CCTV - DVR or NVR - Which should you choose?
There are two main types of wired CCTV systems, one is based on a DVR (Digital Video Recorder) and the other is based on a NVR (Network Video Recorder) So which is best for your requirements?
DVRs and NVRs both capture video received from the camera. A DVR system processes the signal within the DVR itself while an NVR system completes the process at the camera which streams the information to the NVR. DVRs use analog cameras and NVR’s require IP cameras.
DVR CCTV System
Analog technology has advanced over the last few years and there is now not much difference between the resolutions of each system. The cost saving on a DVR system is due to the fact they use analog cameras which are much cheaper than their IP equivalent. Whilst analog cameras capture excellent images there are limitations in what the cameras can actually do, due to all the processing being completed at the DVR.
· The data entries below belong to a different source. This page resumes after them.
Estimated by a model fitted to DFT

| Formula | Method | Remark | Work of separation [J/m²] |
|---|---|---|---|
| P63/mmc C(0001) on Fm-3m GeTe(111) | surrogate r2SCAN+rVV10 | this method failed a lab check: work of separation | 0.28 |
| P4/mcc NbTe4(110) on P42/mcm AgTaF6(110) | surrogate r2SCAN+rVV10 | this method failed a lab check: work of separation | 0.27 |
| TaN (11−20) (ε-TaN structure)/Pt3Sn (111) interface | surrogate r2SCAN+rVV10 | this method has passed no lab check, and failed one on pairs that react | 1.46 |
| TiSi2 (010) (Fddd)/cubic SrF2 (110) | surrogate r2SCAN+rVV10 | this method failed a lab check: work of separation | 0.62 |
| Fm-3m InTe(111) on Fm-3m TaC(100) | surrogate r2SCAN+rVV10 | - | 0.96 |
| Fm-3m Na2O(111) on R-3m RbErO2(10-14) | surrogate r2SCAN+rVV10 | - | 0.57 |
| monoclinic MoO2 (100)/hexagonal Be (0001) | surrogate r2SCAN+rVV10 | - | 2.08 |
| P4/mmm FePd(101) on Pm-3m LuMg(111) | surrogate r2SCAN+rVV10 | - | 3.47 |
| R-3m RbPrSe2(0001) on P42/mnm TiO2(100) | surrogate r2SCAN+rVV10 | - | 0.39 |
| Fm-3m Cu(110) on P4/nmm LaSF(101) | surrogate r2SCAN+rVV10 | this method failed a lab check: work of separation | 1.2 |
| P63/mmc Zr2InN(0001) on P4/nmm PbClF(001) | surrogate r2SCAN+rVV10 | this method failed a lab check: work of separation | 1.57 |
| rhombohedral Sr2NBr (10-14)/tetragonal RbN3 (112) | surrogate r2SCAN+rVV10 | - | 0.48 |
| tetragonal HfH2 (101)/cubic YMg (100) | surrogate r2SCAN+rVV10 | - | 1.95 |
| orthorhombic TiGe2 (111)/orthorhombic LaInO3 (001) | surrogate r2SCAN+rVV10 | this method failed a lab check: work of separation | 1.43 |
| tetragonal TiGa3 (001)/hexagonal MoC (10-10) | surrogate r2SCAN+rVV10 | - | 4.15 |
| P42/n Zr3Si(110) on P-421c Pd4S(100) | surrogate r2SCAN+rVV10 | - | 4.77 |
| P63/mmc Hf(0001) on F-43m CdTe(111)B | surrogate r2SCAN+rVV10 | this method failed a lab check: work of separation | 2.22 |
| cubic InAs (110)/skutterudite IrAs3 (110) | surrogate r2SCAN+rVV10 | - | 1.45 |
| rhombohedral CdCN2 (01-12)/cubic TiNiSn (110) | surrogate r2SCAN+rVV10 | - | 1.64 |
| NaCl-type TbTe (100)/cubic RbBr (100) | surrogate r2SCAN+rVV10 | this method failed a lab check: work of separation | 0.27 |
| orthorhombic SrSnO3 (001)/orthorhombic CaZrO3 (100) | surrogate r2SCAN+rVV10 | - | 3.1 |
| Sr-ended SrVO3 (001) (cubic perovskite type)/Sr (001) interface | surrogate r2SCAN+rVV10 | this method has passed no lab check, and failed one on pairs that react | 0.88 |
| Sr-ended SrSnO3 (010) (orthorhombic perovskite type)/Cu3Au (111) interface | surrogate r2SCAN+rVV10 | this method failed a lab check: a work of adhesion's change between two substrates | 0.91 |
| trigonal CaI2 (0001)/cubic AlSb (111)A | surrogate r2SCAN+rVV10 | - | 0.18 |
| Ibam Ti6Ge5(010) on P63/mmc Mg(10-10) | surrogate r2SCAN+rVV10 | - | 1.72 |
| rhombohedral BaSnF6 (10-10)/cubic Cs2PbCl6 (100) | surrogate r2SCAN+rVV10 | - | 0.36 |
| hexagonal AuSn (0001)/trigonal CaI2 (0001) | surrogate r2SCAN+rVV10 | this method failed a lab check: work of separation | 0.28 |
| Pm-3m HoRh(110) on P21/m HfSe3(001) | surrogate r2SCAN+rVV10 | this method failed a lab check: work of separation | 1.8 |
| P42/mnm MgSb2O6(001) on F-43m TbNiSb(110) | surrogate r2SCAN+rVV10 | - | 3.04 |
| bct In (110)/tetragonal SrMoO4 (001) | surrogate r2SCAN+rVV10 | this method failed a lab check: work of separation | 0.36 |
| AlB2-type ThNi2 (10-10)/Chevrel-phase Mo3Te4 (11-20) | surrogate r2SCAN+rVV10 | - | 1.94 |
| B-ended AlB2 (0001) (aluminium diboride type)/Pb (001) interface | surrogate r2SCAN+rVV10 | this method has passed no lab check, and failed one on pairs that react | 1.25 |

These calculated values have been blurred a little, so none is exact

Formula, Symmetry, System, Functional, Remark, Result
monoclinic HfO2, -, Ca on Hf's site next to La on Hf's site, approximate HSE06, the host may rearrange around Ca_Hf–La_Hf(0); the host may rearrange around Ca_Hf(0), binding energy (positive if they attract) (between neutral defects) 0.73 eV
tetragonal SrTiO3, -, single F atom replacing O next to the Sr vacancy, approximate HSE06, "sensitive to the host's soft mode; the perfect host can distort, which the reference lacks", binding energy with the Fermi level at mid-gap -0.61 eV
molybdenite (MoS2), P63/mmc, 1NN complex of C occupying one S site with one Re atom in place of a host Mo atom, approximate HSE06, the donor level of Re_Mo is probably too deep, "binding energy, neutral complex from neutral partners 1.29 eV"
α-Al2O3, -, complex of a Ga atom occupying an Al site and Ga at an Al site, approximate HSE06, -, association energy for Ga_Al(0) + Ga_Al(+1) → Ga_Al–Ga_Al(+1) 0.15 eV
zircon-type HfSiO4, -, complex of N on the O site and Si at a Hf site, approximate HSE06, -, binding energy in the neutral charge state 1.24 eV
baddeleyite (ZrO2), -, nearest-neighbour pair of the Nb-on-Zr substitution and an empty O lattice site, approximate HSE06, -, binding energy when E_F lies at the conduction band's bottom 0.34 eV
4H-SiC, -, complex of the B_C substitutional defect and Al at a site normally held by Si at nearest-neighbour separation, approximate HSE06, -, binding energy (positive if they attract) (between neutral defects) 1.28 eV
wurtzite GaN, P63mc, cadmium atom occupying a gallium site paired with zinc replacing a gallium atom, approximate HSE06, -, binding energy (Fermi level at mid-gap) -0.27 eV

Estimates for ideal, clean interfaces

hexagonal Zr(0001)/orthorhombic CoAsS(010) by ML-predicted r2SCAN+rVV10 (remark: this method failed a lab check: work of separation) → W_sep 3.5 J/m^2
hexagonal La(0001)/cubic AlP(111)B by ML-predicted r2SCAN+rVV10 (remark: this method failed a lab check: work of separation) → W_sep 2.4 J/m^2
rhombohedral Sb₂Te₂Se(0001)/rhombohedral MgPdF₆(0001) by ML-predicted r2SCAN+rVV10 → W_sep 0.6 J/m^2
tetragonal MoO₂(001)/ferroelectric orthorhombic HfO₂(100) by ML-predicted r2SCAN+rVV10 (remark: this method failed a lab check: work of separation) → W_sep 3.3 J/m^2
marcasite-type NiSb₂(110)/hexagonal Zr₅Ge₃(101̄0) by ML-predicted r2SCAN+rVV10 → W_sep 3.1 J/m^2
cubic CdS(110)/orthorhombic YCuS₂(100) by ML-predicted r2SCAN+rVV10 → W_sep 0.4 J/m^2
P-62m Pt2Ge(10-10) on P4/mbm Nb3Si2(100) by ML-predicted r2SCAN+rVV10 → W_sep 4.8 J/m^2
Pt(001) deposited on CoSi(001) by ML-predicted r2SCAN+rVV10 (remark: this method has passed no lab check, and failed one on pairs that react) → W_sep 4.2 J/m^2
Fm-3m Co2MnAl(110) on Im-3m Fe(110) by ML-predicted r2SCAN+rVV10 → W_sep 5.3 J/m^2
L12 TmIn₃(111)/monoclinic As₂S₃(010) by ML-predicted r2SCAN+rVV10 (remark: this method failed a lab check: work of separation) → W_sep 0.8 J/m^2
L12 NbRh₃(100)/tetragonal BaWO₄(001) by ML-predicted r2SCAN+rVV10 (remark: this method failed a lab check: work of separation) → W_sep 1.7 J/m^2
monoclinic MoO₂(010)/face-centered cubic Al(111) by ML-predicted r2SCAN+rVV10 → W_sep 2.6 J/m^2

DVR’s have also improved considerably, there are now video analytics such as Line Crossing and Area Intrusion that can be set up for each camera. Analog cameras can also be wired in Cat5 cabling utilising video baluns (a balun converts the video signal) A separate pair of the Cat5 cable is then used to provide power, usually from an encapsulated power supply installed next to the DVR. The advantage being that the cabling can then be utilised for an NVR / IP system in the future should you consider an upgrade.
For small residential properties a 5MP Analog Camera system with a DVR is usually sufficient and certainly more cost effective than installing a full NVR / IP system.
NVR CCTV System
NVR / IP systems are certainly more flexible, the majority now utilise POE (Power Over Ethernet) This means the cameras are powered direct from the NVR via Cat5 cabling without the need for a separate power supply. This works on a basic system however as technology has advanced should you install a camera with multi functions such as pan, tilt zoom or even the recent ColourView 24/7 Colour Cameras then a separate POE Injector is required to give the camera its full power requirements, think of a POE injector as a camera power supply!
NVRs also receive a pure digital signal from the cameras which is of a better quality than a DVR at the same resolution however images from both systems are more than adequate for CCTV surveillance, especially in a domestic set up.
Analog cameras are certainly limited in functionality however on the majority of domestic installations this is not an issue. As noted previously the latest DVRs now have functions built in such as ‘Line Crossing’ and ‘Motion Detection’ which work very well in a domestic situation.
IP Cameras are certainly more flexible due to a wealth of functions they can perform, from facial / number plate recognition, temperature sensing, line crossing, people counting etc etc, however the technology comes at a premium, IP Cameras by their very nature cost significantly more than their analog counterparts.
As NVR recorders receive a pure digital signal from the cameras, video quality is better than compared to a DVR receiving an analog signal at the same resolution however the difference can be marginal.
Both systems record video data and are very reliable. As with all types of technology it comes down to cost. NVR IP systems are certainly more expensive than their analog counterparts however if you are looking for a simple to use CCTV surveillance system to record and monitor your property an analog system will be fine for the task. Should you wish to have greater flexibility in camera options and use then it is certainly worth considering an NVR based IP system.